Amedeo Modigliani (1884 – 1920) was born in Livorno, Italy, the fourth and youngest child of a well-to-do Jewish family. In the early 1900s he studied art in Florence and Venice before moving to Paris in 1906 and setting up a studio in Montmartre. Modigliani ended up spending the rest of his life there, more or less, no doubt drawn by the fact that from 1904 Paris became the most progressive of artistic centers (think Florence in the Renaissance). Modigliani settled suavely and quickly into a bustling ambience filled to the gills with painters, sculptors, art dealers and publicists, and buoyed by a market made strong with upwards of 100 private galleries.
For me, a work like this Gypsy Woman with Baby looks simple, but that’s a deception: there are deep undercurrents of art historical awareness here, especially of an Italian heritage. See her oval face (which shows mask-like indifference or incisive characterization, depending on your taste), which recalls the long visages of a Botticelli. The elongated forms of her body (the neck most remarkably here) echoes Mannerists of the 16th century. And the sinuous lines that dance down her skirt, over her chest and alongside her face slink in the same way as Sienese painters of the 14th century. So it is, that in his art of assembled, ever-so-subtle influences, we must see Modigliani as the greatest Italian artist of the 20th century, and not a French-formed painter at all.
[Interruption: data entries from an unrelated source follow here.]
Calculated properties

Sb2SeTe2 (space group P-1), Cl substituting for Se (6-fold site), 1 in 6 / OFR2 / calculated energy gap between occupied and unoccupied states 0.000 eV
BeBaPH(112̄0) (space group P3m1, #156), film thickness 6.0 Å / HSE06 hybrid DFT / E_vac − E_VBM 4.02 eV
La3IrO7 (space group Cmcm) / r2SCAN+rVV10 / net magnetization 0.18 Bohr magnetons per atom
BeMg₅S₃Te₃ (space group Cm, #8) / rSCAN (remark: doubtful: it includes the strain energy of another functional's geometry) / formation energy per atom -1.23 eV per atom
ZnRh₂Ba (space group R3̄m, #166) / DFT-LDA / DOS within ~0.2 eV of E_F 0.739 states/eV per atom / average band velocity magnitude at E_F 1.955 10⁵ m/s
VBaS₃ (space group C222₁, #20) / r2SCAN meta-GGA / DOS within ~0.2 eV of E_F 0.337 states/eV per atom / spin polarisation near the Fermi level 78.72 % / largest atomic spin magnetic moment 1.025 Bohr magnetons
TaRh2Zn (space group I4/mmm), Ga substituting for Zn, 1 in 8 / HSE06 hybrid DFT / DOS within ~0.4 eV of E_F 0.260 states/eV per atom
Zn₂CdMgTe₄ (space group Pm, #6) / WC / calculated widest band gap in the vicinity of the Fermi level 1.090 eV / calculated energy gap between occupied and unoccupied states 1.090 eV
Cs₂N₃Cl (space group P4/mbm, #127) / mTASK / calculated band gap 6.09 eV
Bi₃ScSe₆ (space group P2₁/m, #11) / PET-OMAD-S (machine-learned potential) / cell volume per atom 26.7 Å3/atom
Sn₄AuNi₂ (space group R3̄m, #166), neutral Niᵢ defect, 28-atom supercell / HSE06 hybrid DFT / DOS within ~0.4 eV of E_F 0.281 states/eV per atom
Re₆Cs₄Se₁₃ (space group C2/c, #15) / HSE06 hybrid DFT / calculated widest band gap in the vicinity of the Fermi level 1.867 eV / calculated energy gap between occupied and unoccupied states 1.867 eV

I’ve never been able to shake the sense of sadness I get when gazing at a Modigliani, and this beauty, with her rosy cheeks squared in a quizzical frontal stare (painted but one year before the artist’s death) is no exception. Maybe it’s because in the shades of blue and grey there are echoes of the tragedy that laced the artist’s life: once he’d contracted tuberculosis as a child, the illness persisted throughout his adulthood. A handsome, amorous and gregarious man, he added fuel to the fire of his ill-health by drinking and drug-taking to excess: he said he’d drink himself dead, and he essentially did. It also happened that Modigliani was known as ‘Modi’ for short, from which by natural corruption the French referred to him as un peintre maudit (cursed). It all adds up to a rather riveting reality, that I for one find hard to divorce from his art.